Orbán: Europe must protect its cultural and national identity
As to the question of migration, Orbán warned that besides the Balkans and the Mediterranean, a third route has now opened through Belarus. He reaffirmed his earlier position, according to which the EU must abandon the Merkel doctrine that views borders and border fences as something unacceptable. The prime minister has also called on Brussels to support border protection financially, something that EU leaders are refusing to do.
Finally, Orbán addressed the recent rise in controversial judgements brought by the European Court of Justice (ECJ), that are in conflict with national constitutions. In its recent judgement, the Hungarian Constitutional Court (CC) had decided that whatever the ECJ’s advice, Hungarian authorities are obliged to protect the country’s borders.
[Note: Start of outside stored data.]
PET-OMat-S (machine-learned potential) gives Ge3Pb in Cmcm a Hill-averaged shear modulus GH of 24.35 GPa, an E_VRH of 61.91 GPa, a Voigt-Reuss-Hill Poisson ratio ν_VRH of 0.271, a polycrystalline longitudinal sound velocity of 3.541 km s⁻¹, an isotropic aggregate VS of 1.984 km s⁻¹ and a Debye temperature from elastic constants of 215.1 K.
PBEsol gives rock-salt ZrN in Fm-3m (+1.5% uniaxial strain along [001]) a density of electronic states g(E) within roughly 0.2 eV on either side of the Fermi level of 0.331 states/eV per atom, a mean Fermi speed of 10.17 10⁵ m/s, an E(ε) − E(0) of 3.991 meV atom⁻¹ and a σ_uniaxial (tensile > 0) of 7.453 GPa.
PBEsol predicts that Cs2AgAsCl6 in P4/mmm has a density of electronic states g(E) within roughly 0.2 eV on either side of the Fermi level of 0.124 states/eV per atom, a Hill-averaged shear modulus GH of 15.00 GPa, an E_VRH of 38.54 GPa, a c11 of 72.24 GPa, a c12 of 22.68 GPa and a c13 of 14.64 GPa.
PET-MAD-S 1.6+D3(BJ) (machine-learned potential) gives CdO3Zn2 in I-4m2 ((001) in-plane biaxial strain of +1.5%) an E(ε) − E(0) of 1.034 meV atom⁻¹ and an average of the two in-plane principal stresses (tension taken as positive) of 0.857 GPa.
MACE-MPA-0 (machine-learned potential) gives As3BGa2 in Imm2 ((010) in-plane biaxial strain of -2%) (remark: without LO-TO splitting) a highest Γ-point phonon frequency of 390 cm⁻¹.
PBEsol predicts that GePd2 in Pnma has a ρ_calc of 10.63 g cm⁻³, a nearest-neighbor distance averaged over all atoms of 2.452 Å, an a-axis lattice constant of 6.390 Å, a unit-cell edge length b of 3.719 Å, a cell parameter along the c axis of 7.505 Å and an average distance from the Pd site to its 13 nearest neighbors of 2.864 Å. Experimentally, GePd2 (Fe2P type, P-62m) has a density of 10.69 g/cm³ (X-ray density).
PET-OMAD-S (machine-learned potential) gives CdC2Se2 in Pc a Hill-averaged shear modulus GH of 29.04 GPa and an E_VRH of 75.49 GPa.
PBEsol predicts that MgW in Cmmm ((001) in-plane biaxial strain of -0.75%) has a density of electronic states g(E) within roughly 0.2 eV on either side of the Fermi level of 0.555 states/eV per atom, a mean Fermi speed of 5.171 10⁵ m/s, an E(ε) − E(0) of 2.615 meV atom⁻¹ and an average of the two in-plane principal stresses (tension taken as positive) of -3.196 GPa.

“Therefore, Hungary will not change anything in its border protection and will let no one in,” said the prime minister
In a combative mood. In his interpretation, the Hungarian Constitutional Court had extended the question of human rights from individuals to the cultural context in which they live. It is not only the abstract concept of freedom that is worth protecting, according to Orbán, but one must include other values under the topic of human dignity, such as the cultural and national fabric in which one exists. No one has the right to change this, maintained Orbán. What we are surrounded by — culture, language, the people — these are an organic part of one’s dignity, just like our rights and liberties. The Hungarian government must protect these, concluded the prime minister.